(TASK PROMPT): Look through the records below for the line holding "LDA (VWN) run". Write it out exactly, with each following line through the line holding "rSCAN run on".

━━ RECORDS TO PROCESS ━━

Calculated properties

WC run on AgGaO2 (space group P3m1), (11-20) surface, 4.8 Å film (remark: doubtful: the cells may differ in a second way, such as a distortion that only some of them made, so their differences needn't come from the stated change) finished: E_vac − E_CBM = 5.1 eV
GGA-PBEsol run on NiPtSi2 (100) (space group Pmn2_1), 7.0 Å film finished: work function φ = 4.7 eV
GGA-PBEsol run on aluminum oxide (Al2O3) (space group R-3), (11-20)-oriented surface, 7.2 Å film finished: mean nearest-neighbor separation = 1.807 Å, slab thickness d between the centres of the outermost atoms = 6.666 Å, minimum interatomic distance = 1.714 Å
LDA run on tetrataenite (FeNi), (110)-oriented surface, 8.9 Å film finished: electronic DOS in a window of about ±0.2 eV centered on the Fermi energy = 1.018 states/eV per atom, largest atomic spin magnetic moment = 2.875 μ_B
MACE-MPA-0 (machine-learned potential) run on NiPdGeSi (010) (space group Pmn2_1), 5.7 Å film finished: surface energy per unit area = 1.2 J/m²
GGA-PBEsol run on InGaAl2Sb4 (space group Pm) finished: average distance from Sb to its 4 nearest neighbors = 2.703 Å
HSE06@PBE run on wurtzite MgSe (space group P63mc), (11-20) surface, 4.2 Å film finished: E_vac − E_CBM = 3.0 eV
GGA-PBEsol run on FeSr2H6 (space group Fm-3m), neutral hydrogen monovacancy, 36-atom cell, from the pure elements (remark: doubtful: it includes the strain energy of another functional's geometry) finished: formation energy = 1.9 eV
MS2 run on ZnMgO2 (space group R-3m), phosphorus on the oxygen site (next to 3 Mg and 3 Zn), 1 in 16 (remark: doubtful) finished: total magnetization of the cell = 0.375 μ_B, largest atomic spin magnetic moment = 0.094 μ_B
HSE run on ZrTiO4 (space group P2/c), (001) surface, 7.6 Å film finished: computed smallest direct gap = 3.973 eV [experiment: bulk ZrTiO4 (alloy, Pbcn): band gap 3.65 eV (diffuse reflectance at room temperature)]
LDA (VWN) run on Ga4CdZnO8 (space group F-43m) finished: computed energy gap = 2.0 eV
HSE06@PBE run on rock-salt ZnO (space group Fm-3m), (001) surface, 8.7 Å film finished: E_vac − E_CBM = 4.3 eV [experiment: ZnO (P63mc): electron affinity 4.35 eV (approximate)]
GGA-PBEsol run on Mg4Zn3CdTe8 (space group R3m) finished: directional harmonic mean hole mass ⟨1/m_h*⟩⁻¹ = 0.247 m₀, Voigt–Reuss–Hill shear modulus = 15.22 GPa, Young's modulus (Voigt–Reuss–Hill average) = 40.63 GPa, elastic stiffness c11 = 64.87 GPa, elastic stiffness c12 = 30.09 GPa, elastic stiffness c13 = 27.02 GPa
PBE+D3(BJ) run on tantalum(IV) sulfide (TaS2) (space group R-3m), free-standing 2D crystal, 5 layers finished: work function φ = 5.1 eV [experiment: TaS2 (P63/mmc): work function 5.6 eV]
rSCAN run on MoTiSi2 (space group Pmn2_1), zirconium on the titanium site, 25% Zr finished: electronic DOS in a window of about ±0.4 eV centered on the Fermi energy = 0.498 states/eV per atom
PBE+D3 run on Sn2Ag2Li2Sb3As (space group Fmm2) finished: electronic DOS in a window of about ±0.4 eV centered on the Fermi energy = 0.210 states/eV per atom, ΔH_mix relative to LiAgSnSb2 (P-4m2) and LiAgSnAs2 (P-4m2) = 3.151 meV atom⁻¹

━━━

(WRITTEN SOLUTION):
LDA (VWN) run on Ga4CdZnO8 (space group F-43m) finished: computed energy gap = 2.0 eV
HSE06@PBE run on rock-salt ZnO (space group Fm-3m), (001) surface, 8.7 Å film finished: E_vac − E_CBM = 4.3 eV [experiment: ZnO (P63mc): electron affinity 4.35 eV (approximate)]
GGA-PBEsol run on Mg4Zn3CdTe8 (space group R3m) finished: directional harmonic mean hole mass ⟨1/m_h*⟩⁻¹ = 0.247 m₀, Voigt–Reuss–Hill shear modulus = 15.22 GPa, Young's modulus (Voigt–Reuss–Hill average) = 40.63 GPa, elastic stiffness c11 = 64.87 GPa, elastic stiffness c12 = 30.09 GPa, elastic stiffness c13 = 27.02 GPa
PBE+D3(BJ) run on tantalum(IV) sulfide (TaS2) (space group R-3m), free-standing 2D crystal, 5 layers finished: work function φ = 5.1 eV [experiment: TaS2 (P63/mmc): work function 5.6 eV]
rSCAN run on MoTiSi2 (space group Pmn2_1), zirconium on the titanium site, 25% Zr finished: electronic DOS in a window of about ±0.4 eV centered on the Fermi energy = 0.498 states/eV per atom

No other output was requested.